Thanks, Wall Street Journal Magazine, For That Uncomfortable Conversation With My Preschooler

I was eating breakfast with a magazine spread before me. This time, it was the new slick that the Wall Street Journal bundles with its paper. I’m looking at this story, somehow involving a woman and an exercise bike. I forget anything beyond that.

Woman on bike

“What is she doing?” my three-year-old asks.

“She’s riding an exercise bike,” I reply.

“I think she’s in bed,” he says.

“Uh huh,” I respond in that recognition that he’s being imaginative and contrarian as three-year-olds are when they’re not sleeping and sometimes when they’re eating.

Then I glanced at the left hand page.

(UPDATE: John wants a NSFW label on this post. I initially didn’t put one on it because it was SFWSJ. However, in hope of getting more traffic, here it is: Potentially NSFW. That made you click the Read More link even faster, didn’t it?)

Woman not on bike

“I guess you’re right, she is in bed,” I say.

“What is she doing?” the boy asks.

“She’s sleeping on high quality bedding,” I say.

“She doesn’t have any clothes on,” the boy says. “She’s in the air.”

Problem description: According to the blog post about the Wall Street Journal magazine, how old is the child who asks about the woman?

Dataset entries:
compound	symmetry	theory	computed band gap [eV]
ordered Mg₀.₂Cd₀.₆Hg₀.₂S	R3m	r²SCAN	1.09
---
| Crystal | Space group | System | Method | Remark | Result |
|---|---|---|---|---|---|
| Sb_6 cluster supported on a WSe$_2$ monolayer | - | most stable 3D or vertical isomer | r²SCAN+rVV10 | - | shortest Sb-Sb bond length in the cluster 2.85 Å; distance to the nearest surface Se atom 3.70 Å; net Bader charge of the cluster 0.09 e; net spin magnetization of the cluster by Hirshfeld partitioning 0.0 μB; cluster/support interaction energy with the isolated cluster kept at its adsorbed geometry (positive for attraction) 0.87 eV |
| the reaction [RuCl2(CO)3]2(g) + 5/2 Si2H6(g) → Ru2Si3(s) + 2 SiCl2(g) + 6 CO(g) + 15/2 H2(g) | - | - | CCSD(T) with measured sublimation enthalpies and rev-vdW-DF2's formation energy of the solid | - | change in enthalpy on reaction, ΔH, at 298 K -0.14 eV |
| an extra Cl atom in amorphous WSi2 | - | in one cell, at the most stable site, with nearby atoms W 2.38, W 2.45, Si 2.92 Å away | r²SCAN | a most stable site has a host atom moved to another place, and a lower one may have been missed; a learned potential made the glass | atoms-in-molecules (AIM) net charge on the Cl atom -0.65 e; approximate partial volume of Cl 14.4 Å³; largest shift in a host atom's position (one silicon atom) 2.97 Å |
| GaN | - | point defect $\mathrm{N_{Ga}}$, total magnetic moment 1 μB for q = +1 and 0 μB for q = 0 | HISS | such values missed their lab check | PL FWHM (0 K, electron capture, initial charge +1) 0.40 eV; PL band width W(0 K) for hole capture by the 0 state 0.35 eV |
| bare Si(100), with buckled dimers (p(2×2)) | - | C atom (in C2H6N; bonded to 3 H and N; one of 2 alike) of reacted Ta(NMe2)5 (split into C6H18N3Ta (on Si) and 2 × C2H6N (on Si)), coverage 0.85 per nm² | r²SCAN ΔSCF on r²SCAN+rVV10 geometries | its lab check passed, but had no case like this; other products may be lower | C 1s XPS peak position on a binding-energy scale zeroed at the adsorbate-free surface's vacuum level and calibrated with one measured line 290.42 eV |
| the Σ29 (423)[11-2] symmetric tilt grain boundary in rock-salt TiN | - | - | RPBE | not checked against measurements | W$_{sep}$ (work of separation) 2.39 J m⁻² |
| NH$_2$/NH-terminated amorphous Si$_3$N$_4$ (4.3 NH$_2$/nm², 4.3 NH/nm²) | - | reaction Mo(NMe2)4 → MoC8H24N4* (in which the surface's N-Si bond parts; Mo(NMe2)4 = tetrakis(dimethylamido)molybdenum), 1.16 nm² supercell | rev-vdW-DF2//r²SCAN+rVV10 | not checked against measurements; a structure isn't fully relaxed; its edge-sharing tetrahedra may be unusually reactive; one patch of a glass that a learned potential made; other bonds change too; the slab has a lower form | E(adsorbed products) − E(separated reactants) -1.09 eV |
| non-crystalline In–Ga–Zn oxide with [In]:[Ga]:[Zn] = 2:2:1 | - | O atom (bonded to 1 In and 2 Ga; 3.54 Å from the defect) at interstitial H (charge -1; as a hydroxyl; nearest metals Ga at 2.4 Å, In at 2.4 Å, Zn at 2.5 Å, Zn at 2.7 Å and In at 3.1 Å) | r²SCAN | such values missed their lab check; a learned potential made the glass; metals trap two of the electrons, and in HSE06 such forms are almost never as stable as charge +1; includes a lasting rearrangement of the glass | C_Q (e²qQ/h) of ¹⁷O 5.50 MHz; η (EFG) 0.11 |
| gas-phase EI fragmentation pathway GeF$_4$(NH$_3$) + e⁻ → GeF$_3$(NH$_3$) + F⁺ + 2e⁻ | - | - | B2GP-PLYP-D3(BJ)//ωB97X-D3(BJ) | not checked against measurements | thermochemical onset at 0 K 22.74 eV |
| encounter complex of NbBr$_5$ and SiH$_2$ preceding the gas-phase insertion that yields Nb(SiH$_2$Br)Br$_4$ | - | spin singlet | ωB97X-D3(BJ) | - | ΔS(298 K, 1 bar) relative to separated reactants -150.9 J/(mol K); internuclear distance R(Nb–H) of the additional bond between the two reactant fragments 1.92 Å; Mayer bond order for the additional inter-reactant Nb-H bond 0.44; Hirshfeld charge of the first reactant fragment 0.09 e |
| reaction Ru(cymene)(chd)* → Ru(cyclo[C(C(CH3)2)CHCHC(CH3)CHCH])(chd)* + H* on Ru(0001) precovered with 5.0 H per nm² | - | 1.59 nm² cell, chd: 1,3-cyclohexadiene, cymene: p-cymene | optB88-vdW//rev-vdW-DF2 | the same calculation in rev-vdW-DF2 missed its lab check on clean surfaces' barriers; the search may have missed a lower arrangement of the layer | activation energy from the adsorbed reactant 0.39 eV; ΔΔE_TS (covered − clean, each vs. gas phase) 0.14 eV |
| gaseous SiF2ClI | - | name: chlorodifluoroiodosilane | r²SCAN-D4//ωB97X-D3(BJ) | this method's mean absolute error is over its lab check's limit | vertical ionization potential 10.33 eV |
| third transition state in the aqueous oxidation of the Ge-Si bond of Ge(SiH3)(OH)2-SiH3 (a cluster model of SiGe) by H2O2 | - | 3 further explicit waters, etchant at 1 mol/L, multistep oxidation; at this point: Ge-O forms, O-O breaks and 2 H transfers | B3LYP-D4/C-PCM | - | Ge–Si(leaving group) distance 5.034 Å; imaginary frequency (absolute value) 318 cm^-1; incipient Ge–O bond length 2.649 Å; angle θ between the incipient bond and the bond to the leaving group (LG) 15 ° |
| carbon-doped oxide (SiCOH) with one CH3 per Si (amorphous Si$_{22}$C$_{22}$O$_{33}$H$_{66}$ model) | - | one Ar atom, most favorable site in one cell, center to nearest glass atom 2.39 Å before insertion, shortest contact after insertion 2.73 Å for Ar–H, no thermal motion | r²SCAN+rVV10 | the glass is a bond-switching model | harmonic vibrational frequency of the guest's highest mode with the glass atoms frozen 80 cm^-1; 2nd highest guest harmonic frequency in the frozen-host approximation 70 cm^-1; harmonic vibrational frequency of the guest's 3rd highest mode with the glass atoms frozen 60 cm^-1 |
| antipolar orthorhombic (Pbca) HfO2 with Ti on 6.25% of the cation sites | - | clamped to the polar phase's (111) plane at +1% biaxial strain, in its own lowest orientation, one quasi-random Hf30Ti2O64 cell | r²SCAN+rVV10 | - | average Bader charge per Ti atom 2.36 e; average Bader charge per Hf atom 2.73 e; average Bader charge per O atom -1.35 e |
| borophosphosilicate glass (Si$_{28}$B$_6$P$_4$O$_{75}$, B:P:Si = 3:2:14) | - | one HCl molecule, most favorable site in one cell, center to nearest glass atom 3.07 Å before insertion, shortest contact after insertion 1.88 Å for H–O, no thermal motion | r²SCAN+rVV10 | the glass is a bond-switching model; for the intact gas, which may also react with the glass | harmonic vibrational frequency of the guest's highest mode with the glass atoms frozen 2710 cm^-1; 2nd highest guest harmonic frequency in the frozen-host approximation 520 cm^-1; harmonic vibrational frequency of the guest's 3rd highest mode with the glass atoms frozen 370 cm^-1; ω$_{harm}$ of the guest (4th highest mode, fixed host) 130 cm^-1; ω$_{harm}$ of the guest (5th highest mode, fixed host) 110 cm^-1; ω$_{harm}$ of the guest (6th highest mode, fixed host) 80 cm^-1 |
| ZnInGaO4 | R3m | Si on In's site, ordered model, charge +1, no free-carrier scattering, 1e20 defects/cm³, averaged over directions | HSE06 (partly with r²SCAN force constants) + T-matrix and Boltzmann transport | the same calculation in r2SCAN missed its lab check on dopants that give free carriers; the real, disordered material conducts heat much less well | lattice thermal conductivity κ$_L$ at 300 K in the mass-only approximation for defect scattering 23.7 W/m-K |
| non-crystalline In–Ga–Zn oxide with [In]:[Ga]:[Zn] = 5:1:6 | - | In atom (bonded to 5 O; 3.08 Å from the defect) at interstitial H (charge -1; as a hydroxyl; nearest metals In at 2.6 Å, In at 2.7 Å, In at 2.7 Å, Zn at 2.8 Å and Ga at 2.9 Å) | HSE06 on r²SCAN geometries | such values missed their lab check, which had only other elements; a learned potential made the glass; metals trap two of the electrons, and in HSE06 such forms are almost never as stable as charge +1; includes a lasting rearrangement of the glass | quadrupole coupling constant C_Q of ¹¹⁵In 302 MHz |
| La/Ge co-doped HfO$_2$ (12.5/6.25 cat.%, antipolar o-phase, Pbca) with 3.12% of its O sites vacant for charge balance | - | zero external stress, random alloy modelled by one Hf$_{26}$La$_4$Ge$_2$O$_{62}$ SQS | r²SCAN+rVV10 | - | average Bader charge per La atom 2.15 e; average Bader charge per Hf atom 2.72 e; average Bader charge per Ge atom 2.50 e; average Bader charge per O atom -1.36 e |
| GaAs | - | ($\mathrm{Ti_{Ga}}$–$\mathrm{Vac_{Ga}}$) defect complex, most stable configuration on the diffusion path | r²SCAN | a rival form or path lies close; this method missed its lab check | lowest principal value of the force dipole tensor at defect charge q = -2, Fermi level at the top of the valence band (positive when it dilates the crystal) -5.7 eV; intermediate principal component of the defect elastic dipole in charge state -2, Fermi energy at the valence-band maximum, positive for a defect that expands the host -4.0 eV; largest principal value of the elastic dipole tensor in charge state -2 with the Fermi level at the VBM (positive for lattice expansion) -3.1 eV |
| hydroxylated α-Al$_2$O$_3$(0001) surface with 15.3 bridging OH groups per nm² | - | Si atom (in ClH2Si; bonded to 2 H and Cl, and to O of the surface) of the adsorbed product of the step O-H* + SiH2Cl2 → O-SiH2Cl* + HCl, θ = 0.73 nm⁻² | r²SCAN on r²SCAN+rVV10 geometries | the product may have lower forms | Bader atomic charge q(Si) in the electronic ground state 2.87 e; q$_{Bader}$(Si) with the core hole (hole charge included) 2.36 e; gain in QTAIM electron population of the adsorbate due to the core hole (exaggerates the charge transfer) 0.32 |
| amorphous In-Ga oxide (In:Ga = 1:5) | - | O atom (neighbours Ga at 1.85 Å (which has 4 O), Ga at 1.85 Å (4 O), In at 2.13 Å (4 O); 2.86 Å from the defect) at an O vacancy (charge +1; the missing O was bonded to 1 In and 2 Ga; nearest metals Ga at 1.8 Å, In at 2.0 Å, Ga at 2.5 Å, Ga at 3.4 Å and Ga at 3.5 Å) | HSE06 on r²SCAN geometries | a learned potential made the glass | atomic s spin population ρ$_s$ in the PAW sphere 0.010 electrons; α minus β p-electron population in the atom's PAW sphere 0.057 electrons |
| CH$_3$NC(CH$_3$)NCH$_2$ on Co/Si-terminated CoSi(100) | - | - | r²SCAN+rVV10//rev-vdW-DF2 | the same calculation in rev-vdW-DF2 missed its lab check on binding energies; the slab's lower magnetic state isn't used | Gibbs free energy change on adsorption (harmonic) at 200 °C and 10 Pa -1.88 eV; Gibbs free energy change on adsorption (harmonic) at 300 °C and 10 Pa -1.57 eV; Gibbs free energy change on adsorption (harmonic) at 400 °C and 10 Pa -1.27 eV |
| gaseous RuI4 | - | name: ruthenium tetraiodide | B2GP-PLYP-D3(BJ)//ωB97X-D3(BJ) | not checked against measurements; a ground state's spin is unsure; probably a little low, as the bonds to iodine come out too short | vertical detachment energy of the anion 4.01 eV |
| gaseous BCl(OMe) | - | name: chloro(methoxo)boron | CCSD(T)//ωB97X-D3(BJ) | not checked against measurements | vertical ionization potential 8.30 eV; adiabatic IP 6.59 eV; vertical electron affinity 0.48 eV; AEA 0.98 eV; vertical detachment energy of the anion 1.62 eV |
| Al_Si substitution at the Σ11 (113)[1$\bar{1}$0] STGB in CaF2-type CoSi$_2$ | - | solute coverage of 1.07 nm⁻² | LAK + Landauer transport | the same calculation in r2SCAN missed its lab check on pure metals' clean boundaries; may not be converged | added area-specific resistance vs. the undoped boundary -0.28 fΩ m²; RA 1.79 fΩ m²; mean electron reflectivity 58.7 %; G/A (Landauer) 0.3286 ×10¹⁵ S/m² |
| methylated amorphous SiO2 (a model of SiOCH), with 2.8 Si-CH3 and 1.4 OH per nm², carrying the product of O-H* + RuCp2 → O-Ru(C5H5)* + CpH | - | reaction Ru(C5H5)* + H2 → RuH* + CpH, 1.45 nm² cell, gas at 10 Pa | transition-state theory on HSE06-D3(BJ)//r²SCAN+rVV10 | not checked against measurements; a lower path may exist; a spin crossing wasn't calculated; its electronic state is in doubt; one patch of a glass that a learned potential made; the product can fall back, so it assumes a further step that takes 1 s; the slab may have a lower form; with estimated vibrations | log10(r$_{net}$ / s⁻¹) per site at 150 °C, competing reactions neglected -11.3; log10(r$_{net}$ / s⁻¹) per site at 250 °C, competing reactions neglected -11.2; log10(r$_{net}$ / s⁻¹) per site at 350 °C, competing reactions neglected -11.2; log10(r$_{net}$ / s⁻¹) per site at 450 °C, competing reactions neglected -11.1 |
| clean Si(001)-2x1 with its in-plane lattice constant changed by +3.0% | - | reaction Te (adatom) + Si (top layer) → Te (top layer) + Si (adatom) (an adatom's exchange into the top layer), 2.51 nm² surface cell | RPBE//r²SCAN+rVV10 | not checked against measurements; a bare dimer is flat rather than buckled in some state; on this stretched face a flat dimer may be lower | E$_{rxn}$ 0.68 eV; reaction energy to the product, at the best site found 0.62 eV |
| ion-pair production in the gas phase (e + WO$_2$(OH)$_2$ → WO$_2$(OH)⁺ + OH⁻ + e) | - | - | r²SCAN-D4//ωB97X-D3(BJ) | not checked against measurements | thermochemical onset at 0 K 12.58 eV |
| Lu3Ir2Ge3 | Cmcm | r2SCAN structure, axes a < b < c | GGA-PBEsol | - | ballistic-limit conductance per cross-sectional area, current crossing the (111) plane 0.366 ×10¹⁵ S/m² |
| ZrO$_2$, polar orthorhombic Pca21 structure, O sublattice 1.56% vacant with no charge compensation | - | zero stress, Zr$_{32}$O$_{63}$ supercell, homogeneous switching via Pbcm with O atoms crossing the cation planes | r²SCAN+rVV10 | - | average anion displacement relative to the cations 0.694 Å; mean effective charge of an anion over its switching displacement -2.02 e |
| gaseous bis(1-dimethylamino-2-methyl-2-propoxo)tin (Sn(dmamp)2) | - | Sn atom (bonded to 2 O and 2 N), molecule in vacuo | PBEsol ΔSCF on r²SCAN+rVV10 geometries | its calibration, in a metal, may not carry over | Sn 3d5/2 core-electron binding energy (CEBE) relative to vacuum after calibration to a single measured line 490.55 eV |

Answer for this exercise: Three years old.